LAI
To be oversymplified for the sake of instruction, we'll just say that this medieval narrative or lyric poem, flourishing in 12th century France, consisted of units of couplets of five-syllable lines separated by single lines of two syllables. The number of lines (Our example will be nine.) was not fixed, and each stanza had only two rhymes, one rhyme for the couplets and the other for the two-syllable lines. Succeeding stanzas formed their own rhymes. aabaabaab ccdccdccd etc, to look like this:
xxxxa
xxxxa
xb
xxxxa
xxxxa
xb
xxxxa
xxxxa
xb
There is no set number of stanzas and, again, the stanzas are not linked to each other in terms of rhyme.

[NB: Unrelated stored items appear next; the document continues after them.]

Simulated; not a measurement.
{"formula": "La8RhPt5", "space_group": "I-4", "property": "relaxed structure and formation energy", "method": {"name": "r²SCAN", "program": "our DFT code", "known_error": "On alloys and other crystals with few anions or none in our tests, it missed measured formation enthalpies by 0.05 eV per atom and volumes by 1.5% on average. Its competing phases and elements may have used any of our builds. Put on one zero, their energies agreed within 0.13 meV per atom in nine of ten, but about one magnetic run in fifty ended in another state."}, "notes": ["A learned potential took the relaxation's first steps, and DFT finished it. No distortion of lower symmetry was looked for, except any that an order of spins or orbitals brings, so the crystal may be unstable against one.", "The values with spin–orbit coupling rest on a further run, with no atom moved. All the others leave it out. In our tests on six compounds, our DFT code and VASP differed by 0.01 eV per atom on average in the coupling's effect on the formation energy.", "The hull is built from a list of measured and predicted phases of these elements, in the same method. Most of those were relaxed by a learned potential and then loosely by DFT, which in a few left the potential's cell as it was.", "In our tests the cohesive energies of 22 transition metals missed by 0.4 eV per atom on average, and a compound carries its elements' errors in proportion.", "The states at the Fermi level are averaged over about 0.1 eV.", "A label such as La1 counts that element's sites, in the structure's order.", "The formation energy is relative to double hcp La, fcc Rh and fcc Pt.", "Our list of phases has no other structure of this formula, so none was compared."], "structure": {"cell": {"a": 9.096, "c": 9.193}, "sites": [["La", "8g", 0.055, 0.3011, 0.9343], ["La", "8g", 0.0582, 0.1914, 0.3177], ["Rh", "2a", 0, 0, 0], ["Pt", "2c", 0, 0.5, 0.25], ["Pt", "8g", 0.1216, 0.2492, 0.6254]], "relaxed_in": "r²SCAN", "before_relaxation": {"source": "a calculated one from the Alexandria database", "space_group": "I-4", "cell": {"a": 9.112, "c": 9.198}, "sites": [["La", "8g", 0.0567, 0.3028, 0.9353], ["La", "8g", 0.059, 0.1904, 0.3161], ["Rh", "2a", 0, 0, 0], ["Pt", "2c", 0, 0.5, 0.25], ["Pt", "8g", 0.1223, 0.2492, 0.6252]]}}, "values": {"formation_energy_eV_per_atom": -1.055, "energy_above_hull_meV_per_atom": 5, "cohesive_energy_eV_per_atom": 5.72, "band_gap_eV": 0.0, "states_at_fermi_level_per_eV_per_atom": 1.05, "unenhanced_sommerfeld_coefficient_mJ_per_K2_per_mol_of_atoms": 2.48, "density_g_per_cm3": 9.56, "volume_Å3_per_atom": 27.16, "magnetic_order": "none", "formation_energy_with_spin_orbit_eV_per_atom": -1.031, "band_gap_with_spin_orbit_eV": 0.0, "states_at_fermi_level_with_spin_orbit_per_eV_per_atom": 0.98, "dimensions_of_bonding": 3, "is_polar": false, "nearest_neighbours_Å": {"La–Rh": 2.85, "La–Pt": 2.91}, "neighbours": {"La1": "1 Rh at 2.85 Å, 5 Pt (1 at 2.92, 1 at 2.94 and 3 at 3.46 Å) and 5 La at 3.66 to 4.00 Å", "La2": "5 Pt (3 at 2.91 to 2.93 and 2 at 3.38 to 3.45 Å), 1 Rh at 3.44 Å and 5 La at 3.64 to 4.00 Å", "Rh": "8 La (4 at 2.85 and 4 at 3.44 Å)", "Pt1": "8 La (4 at 2.92 and 4 at 3.46 Å)", "Pt2": "8 La (4 at 2.91 to 2.94 and 4 at 3.38 to 3.46 Å)"}, "lowest_mixture_of_other_formulas": [{"formula": "La4Pt3", "space_group": "R-3c", "share_of_atoms": 0.833, "formation_energy_eV_per_atom": -1.126, "structure_is_from": "Alexandria"}, {"formula": "La4Rh3", "space_group": "I-43d", "share_of_atoms": 0.167, "formation_energy_eV_per_atom": -0.736, "structure_is_from": "the Materials Project"}], "energy_above_that_mixture_meV_per_atom": 5}, "notes_on_the_results": {"notes": ["The relaxed crystal is itself among the listed phases, one from Alexandria.", "No lower state came from starting with parallel or opposed spins."]}, "run_times": {"relaxation_and_ground_state": ["The learned potential PET-MAD, first guess at the structure, which DFT may not use (14 atoms): 17 s on 4 vCPUs (AMD EPYC).", "Our DFT code, r²SCAN single point, 2 runs (14 atoms): 20 s (96 k-points, light settings) and 31 s (3×3×3 k-mesh, spin-polarised) on 4 vCPUs (AMD EPYC).", "Our DFT code, r²SCAN single point, 17 runs: from 11 s (14 atoms, 96 k-points, spin-polarised, light settings) to 34 s (28 atoms, 48 k-points, spin-polarised, light settings) on 16 vCPUs (AMD EPYC), summing to 5.3 min.", "Our DFT code, r²SCAN relaxation (14 atoms, 96 k-points, 5 steps): 23 s on 16 vCPUs (AMD EPYC).", "Our DFT code, r²SCAN single point with band energies (14 atoms, 108 k-points, bands at 89 k-points): 35 s on 16 vCPUs (AMD EPYC).", "Our DFT code, r²SCAN single point with density of states (14 atoms, 4×4×4 k-mesh, 8×8×8 k-mesh for the density of states): 24 s on 16 vCPUs (AMD EPYC).", "Our DFT code, r²SCAN+SOC single point with density of states (14 atoms, 4×4×4 k-mesh, 8×8×8 k-mesh for the density of states): 99 s on 16 vCPUs (AMD EPYC).", "Together these used 2.3 vCPU-hours."]}}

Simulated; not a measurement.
{"formula": "SrCu2Ge2", "space_group": "P4/nmm", "property": "optical response and colour of a metal", "method": {"name": "r²SCAN", "program": "dft", "known_error": "In our tests on 21 metals, its reflectance near 633 nm missed the measured one by 4 percentage points in the median, but by 19 to 28 in copper, TiN and AuAl₂, and in an earlier test by 38 in VN."}, "notes": ["The spectrum is that of independent particles, without local fields or spin–orbit coupling. The free electrons' damping isn't calculated, but taken as 0.1 eV. The transitions between bands are smeared by 0.1 eV, and their lifetimes, which would smooth peaks and dips, are left out.", "A reflectance is a flat surface's at normal incidence, and the colour is that of its mirror reflection in daylight. They and ε are means over polarisations. The film is free-standing and has that mean ε, and the sunlight is AM1.5G. The sphere is far smaller than the wavelength, and a value for a range is a mean over photon energy. The dip is the lowest clear local minimum from 390 to 750 nm, and its place is only rough.", "r²SCAN puts the filled d bands of Cu too high, so any transitions from them begin too low, in a true metal by some tenths of an eV.", "The lowest plasmon is taken as the first energy at which ε₁ rises through zero with an ε₂ under 2, or under 5 if that zero is sharp. The strongest peak of energy loss can lie far higher. Over 8 eV ε₁ often grazes zero, so the plasmon can be many eV wide, and another zero could have counted. Its energy hasn't been tested against measurement."], "caution": "The crystal's structure or ground state is in some doubt; see the notes after the results.", "structure": {"origin_choice": 2, "cell": {"a": 4.251, "c": 10.188}, "sites": [["Sr", "2c", 0.25, 0.25, 0.2461], ["Cu", "2a", 0.75, 0.25, 0], ["Cu", "2c", 0.25, 0.25, 0.6296], ["Ge", "2b", 0.75, 0.25, 0.5], ["Ge", "2c", 0.25, 0.25, 0.8751]], "relaxed_in": "r²SCAN", "starting_structure": "a calculated one from the Alexandria database"}, "values": {"unscreened_plasma_energy_of_free_electrons_eV": 5.73, "least_unscreened_plasma_energy_over_polarisations_eV": 4.56, "polarisation_of_plasmon_and_onset": "across c", "lowest_plasmon_eV": 13.61, "interband_onset_eV": null, "reflectance_percent": {"450 nm": 27, "550 nm": 57, "633 nm": 68, "650 nm": 70}, "permittivity_at_633_nm": {"ε1": -9.1, "ε2": 7.9}, "dip_in_reflectance": {"wavelength_nm": 440, "reflectance_percent": 24}, "interband_ε2": {"0.5 eV": 51, "0.75 eV": 27, "1 eV": 23, "1.25 eV": 21, "1.5 eV": 16, "2 eV": 7.2, "3 eV": 8.0, "5 eV": 7.6}, "plasmonic_quality_−ε1/ε2_at_633_nm": 1.1, "colour_CIELAB": {"L*": 80, "a*": -1, "b*": 32, "C*": 32}, "sunlight_absorbed_by_an_opaque_piece_percent": 34, "daylight_through_a_10_nm_film_percent": 50, "width_of_hyperbolic_range_eV": 0.0, "absorption_of_a_small_sphere_in_water_um2_per_um3": {"400 to 700 nm": 29, "700 to 1350 nm": 4.8}, "mean_interband_ε2_from_800_to_2500_nm": 25}, "ground_state": {"method": "r²SCAN", "program": "dft", "energy_above_hull_meV_per_atom": 45, "magnetic_order": "none"}, "notes_on_the_results": {"notes": ["The free electrons' plasma energy is 5.73 eV (6.2 across c and 4.6 along c). The plasmon is given for light polarised across c, where the crystal conducts best. That polarisation's ε₁ first rises through zero at 2.73 eV, but with an ε₂ of 5.0 that is too damped to count as a plasmon. With such a loss a zero counts only if its width is under a fifth of its energy, and this one's width is 0.74 eV. The lowest zero that is sharp, or has little loss, is the plasmon at 13.61 eV.", "Up to 8 eV, the mean ε₂ of the transitions between bands has a local peak of 12 at 3.8 eV. For light polarised across c, the ε₂ of the transitions between bands is already over 1 at 0.3 eV, the lowest energy that is looked at, so no onset is given. A clear window, in which it stays under 1 just above the plasmon, is looked for only where the plasmon lies under 5 eV.", "At 633 nm, by axis, ε is −11 + 8.3i across c and −6.2 + 7.1i along c. Depending on the polarisation, it reflects 71% across c and 61% along c, a contrast of 11 points by the unrounded values.", "Between 0.5 and 5 eV, a small sphere of it in water absorbs with its most prominent peak at 2.48 eV, where its cross-section for each volume is 50 μm² per μm³ and ε is −3.3 + 4.9i for the polarisation that absorbs most. By 5 eV that cross-section has risen further, to 69. The sphere's plasmon needs ε₁ near −3.5 and a small ε₂.", "From 3.83 eV to 4.68 eV, ε₁ is negative for one polarisation and positive for another, and that is the widest of several such stretches. But to count as hyperbolic it has to be larger in size than ε₂ in both, and no such range is 0.05 eV wide. Within that stretch it comes nearest at 4.48 eV, where ε is −1.9 + 8.6i across c and 1.4 + 9.1i along c.", "The remaining notes are on the crystal's structure and ground state.", "The crystal lies 45 meV per atom above another structure of this formula, one from the Materials Project in space group I4/mmm."]}, "run_times": {"this_property": ["r²SCAN single point with independent-particle optics (10 atoms, 294 k-points, 147-point k-mesh for the optics, 142 bands, k·p interpolation between the k-points): 1.9 min on 4 vCPUs (Intel Xeon)."]}}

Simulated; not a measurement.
{"formula": "Cs4KI5", "space_group": "I4/mmm", "property": "refractive index and optical absorption", "method": {"name": "r²SCAN with spin–orbit coupling, by independent particles, with the shift that would give HSE06's gap without the coupling, and without excitons, local fields or phonons", "program": "dft", "known_error": "In our tests it missed 15 measured gaps of compounds of Tl, Pb or Bi by 0.4 eV on average, mostly too low, and eight refractive indices were 4% too high."}, "notes": ["Each transition is smeared by 0.1 eV, which limits how well an onset is placed.", "The onsets rest on HSE06's gap, which is too narrow in such halides, and leave out excitons, which lower a real edge and so take back part of that error. In our tests on five, that gap lay from 1.5 eV under the measured edge of absorption to 0.3 above it.", "The remaining notes are on the crystal's structure and ground state.", "The gap of a halide in r²SCAN+rVV10 is typically 25 to 35% too narrow, by our tests.", "With spin–orbit coupling a gap in r²SCAN+rVV10 is usually too narrow, so it needn't be nearer the real one than the gap without."], "values": {"refractive_index_at_long_wavelengths": 1.7, "electronic_permittivity": 2.9, "refractive_index_at_589_nm": 1.74, "birefringence_at_long_wavelengths": 0.0, "birefringence_at_589_nm": 0.0, "abbe_number": 26, "onset_of_direct_absorption_at_1_per_μm_eV": 4.62, "onset_above_band_gap_eV": 0.04, "onset_of_direct_absorption_at_10_per_μm_eV": 5.22, "direct_absorption_at_589_nm_per_μm": 0, "efficiency_of_an_ideal_solar_cell_0.5_μm_thick_by_direct_absorption_percent": 0.0}, "structure": {"cell": {"a": 5.36, "c": 37.693}, "sites": [["Cs", "4e", 0, 0, 0.1977], ["Cs", "4e", 0, 0, 0.4011], ["K", "2a", 0, 0, 0], ["I", "2b", 0, 0, 0.5], ["I", "4e", 0, 0, 0.0946], ["I", "4e", 0, 0, 0.2994]], "relaxed_in": "r²SCAN+rVV10", "starting_structure": "a calculated one from the Alexandria database"}, "ground_state": {"method": "r²SCAN+rVV10", "program": "dft", "energy_above_hull_meV_per_atom": 47, "magnetic_order": "none"}, "notes_on_the_results": {"notes": ["Every transition is moved up by 0.40 eV, which without the coupling would make the least direct gap 4.89 eV, as in HSE06. The coupling narrows r²SCAN's least direct gap by 0.31 eV, to 4.19 eV, which the shift makes 4.58 eV. It narrows r²SCAN's band gap by 0.31 eV, and the same change turns the 4.89 eV in HSE06 into 4.58 eV.", "The polarisations' onsets lie close together: their spread, from where one reaches 1 per μm to where all do, is 0.01 eV.", "Up to 12 eV, the mean ε₂, smoothed by 0.1 eV, has peaks of 3.7 at 6.8 eV and 4.5 at 8.2 eV.", "Without the coupling, by the same functional and shift, absorption would reach 1 per μm at 4.90 eV, which is 0.01 eV above its band gap of 4.89 eV; the index at 589 nm would be 1.74; the Abbe number would be 26.7; a film's efficiency would be 0.0%."]}, "run_times": {"this_property": ["r²SCAN single point, 2 runs (10 atoms): 10 s (25 k-points) and 20 s (81 k-points) on 4 vCPUs (Intel Xeon).", "r²SCAN single point with band energies, 2 runs (10 atoms, 25 k-points): 11 s (bands at 3 k-points) and 31 s (bands at 29 k-points) on 4 vCPUs (Intel Xeon).", "HSE06 single point with band energies (10 atoms, 25 k-points, bands at 4 k-points): 29 s on 16 vCPUs (Intel Xeon).", "r²SCAN+SOC single point with band energies (10 atoms, 25 k-points, with a search for the band edges over many further k-points): 15 s on 16 vCPUs (Intel Xeon).", "r²SCAN+SOC single point with independent-particle optics (10 atoms, 25 k-points, 1,600-point k-mesh for the optics, 304 bands): 15 min on 16 vCPUs (Intel Xeon).", "r²SCAN single point with independent-particle optics (10 atoms, 25 k-points, 1,600-point k-mesh for the optics, 152 bands): 71 s on 16 vCPUs (Intel Xeon).", "r²SCAN single point with independent-particle optics (10 atoms, 49 k-points, 152 bands, k·p interpolation between the k-points): 1.7 min on 4 vCPUs (Intel Xeon).", "Together these used 4.6 vCPU-hours."]}}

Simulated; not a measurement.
{"formula": "CuMnCr2O6", "space_group": "P1", "property": "electric field gradients and quadrupole couplings", "method": {"name": "r²SCAN+U (U = 3 eV on Cu, 1.7 eV on Mn and 1 eV on Cr)", "program": "dft", "known_error": "In our tests on 74 crystals, none a known magnet or with a U, 83 quadrupole couplings lay typically 10% from the measured ones, but small ones can be far off, and in four salts with nearly degenerate d orbitals Fe's Mössbauer splittings were mostly 1.6 to 3 times too large."}, "notes": ["The gradients are for atoms at rest. Vzz is the tensor's principal value of largest size. A coupling is the size of eQVzz/h, for the isotope's tabulated quadrupole moment Q (Stone, IAEA, INDC(NDS)-0833, 2021). A site's number counts its element's sites in the structure's order.", "The gradients are those of the magnetic state, whose order, uneven filling of the orbitals or slight distortion can give a site a gradient or an asymmetry that the structure's symmetry forbids. Where it makes a site's atoms differ, the largest is given. An NQR line leaves out the hyperfine field of that order, which would split it.", "The remaining notes are on the crystal's structure and ground state.", "In our tests on ten oxides and oxychlorides of divalent Cu, the gap in r²SCAN with a U missed measured ones by 0.4 eV on average, and was from 1.0 too narrow to 0.4 too wide.", "r²SCAN+U can choose the wrong magnetic order, or give one to a crystal that really has none.", "Where Cu is beyond divalent, the gap and the moments can be false: r²SCAN with a U gave both to LaCuO₃, whose films are paramagnetic metals (Wang et al., arXiv:2504.07369, 2025).", "With a U, an order of the d orbitals can distort a crystal far more than it really does."], "caution": "Some of these results are doubtful; see the notes after them.", "structure": {"cell": {"a": 4.926, "b": 4.991, "c": 5.307, "alpha": 91.51, "beta": 116.51, "gamma": 119.19}, "sites": [["Cu", "1a", 0, 0, 0], ["Mn", "1a", 0.973, 0.4879, 0.4631], ["Cr", "1a", 0.5799, 0.2958, 0.8715], ["Cr", "1a", 0.5915, 0.7998, 0.3891], ["O", "1a", 0.0851, 0.6755, 0.1823], ["O", "1a", 0.085, 0.8863, 0.6733], ["O", "1a", 0.4496, 0.5748, 0.6611], ["O", "1a", 0.5033, 0.4122, 0.1842], ["O", "1a", 0.7744, 0.2108, 0.6549], ["O", "1a", 0.775, 0.0923, 0.1768]], "relaxed_in": "r²SCAN+U (U = 3 eV on Cu, 1.7 eV on Mn and 1 eV on Cr)", "starting_structure": "a calculated one from the Alexandria database"}, "values": {"sites": {"Cu": {"Vzz_1e21_V_per_m2": 24.2, "asymmetry": 0.18, "Vzz_axis": "towards a neighbouring O", "isotope": "63Cu", "quadrupole_coupling_size_MHz": 129, "highest_NQR_line_MHz": 64.8}, "Mn": {"Vzz_1e21_V_per_m2": 2.46, "asymmetry": 0.37, "isotope": "55Mn", "quadrupole_coupling_size_MHz": 19.7, "highest_NQR_line_MHz": 5.75}, "Cr1": {"Vzz_1e21_V_per_m2": -2.29, "asymmetry": 0.33, "isotope": "53Cr", "quadrupole_coupling_size_MHz": 8.32, "highest_NQR_line_MHz": 4.24}, "Cr2": {"Vzz_1e21_V_per_m2": -1.96, "asymmetry": 0.81, "isotope": "53Cr", "quadrupole_coupling_size_MHz": 7.11, "highest_NQR_line_MHz": 3.93}, "O1": {"Vzz_1e21_V_per_m2": -5.76, "asymmetry": 0.48, "isotope": "17O", "quadrupole_coupling_size_MHz": 3.57, "highest_NQR_line_MHz": 1.03}, "O2": {"Vzz_1e21_V_per_m2": 4.76, "asymmetry": 0.9, "isotope": "17O", "quadrupole_coupling_size_MHz": 2.95, "highest_NQR_line_MHz": 0.792}, "O3": {"Vzz_1e21_V_per_m2": -6.37, "asymmetry": 0.62, "isotope": "17O", "quadrupole_coupling_size_MHz": 3.94, "highest_NQR_line_MHz": 1.11}, "O4": {"Vzz_1e21_V_per_m2": -5.49, "asymmetry": 0.64, "isotope": "17O", "quadrupole_coupling_size_MHz": 3.4, "highest_NQR_line_MHz": 0.954}, "O5": {"Vzz_1e21_V_per_m2": -6.31, "asymmetry": 0.7, "isotope": "17O", "quadrupole_coupling_size_MHz": 3.9, "highest_NQR_line_MHz": 1.09}, "O6": {"Vzz_1e21_V_per_m2": 4.35, "asymmetry": 0.9, "isotope": "17O", "quadrupole_coupling_size_MHz": 2.69, "highest_NQR_line_MHz": 0.724}}}, "ground_state": {"method": "r²SCAN+U", "program": "dft", "energy_above_hull_meV_per_atom": 19, "magnetic_order": "ferrimagnetic"}, "notes_on_the_results": {"notes": ["By Löwdin's projections, Cu's d orbitals hold 9.28 electrons, and dxy + dx²−y² − (dxz + dyz)/2 − dz² is +0.62, with z along the axis of Vzz. These counts move charge from anions to cations, so they compare only between sites with like neighbours, and to about 0.03 electron. A positive imbalance makes Vzz more positive, but uneven p orbitals, which aren't counted, often outweigh it.", "Where the asymmetry is near 1, Vzz's sign and axis say little.", "The remaining notes are on the crystal's structure and ground state.", "The crystal's relaxation began in space group R3 with 10 atoms in the primitive cell, and didn't keep that symmetry.", "The electrons with a U may settle in several states, and this is the lowest that a search found in this cell."]}, "run_times": {"this_property": ["r²SCAN+U single point with electric field gradients (10 atoms, 448 k-points, spin-polarised): 74 s on 16 vCPUs (AMD EPYC).", "r²SCAN+U single point (10 atoms, 448 k-points, spin-polarised): 1.7 min on 16 vCPUs (AMD EPYC).", "Together these used 47 vCPU-minutes."]}}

Puting all this together we'll get something like this:
Gaze across the land
Heath, still water, sand
The bay.
Would you call it grand
If within my hand
It lay?
All at my command
For the final stand
Today.
Nights grow long and dire
Those who call me sire
Amass.
Purposes grow higher
Dare I start to tire?
The grass -
Swept across with fire
Vast, uncaring pyre
Alas!
© Brian Buckley, FARP (used by permission)
virelai (VIHR-uh-lay)
A development of the lai form consisting of stanzas of indeterminate length and number, with alternating long and short lines and an interlaced rhyme scheme, as abab bcbc cdcd dada.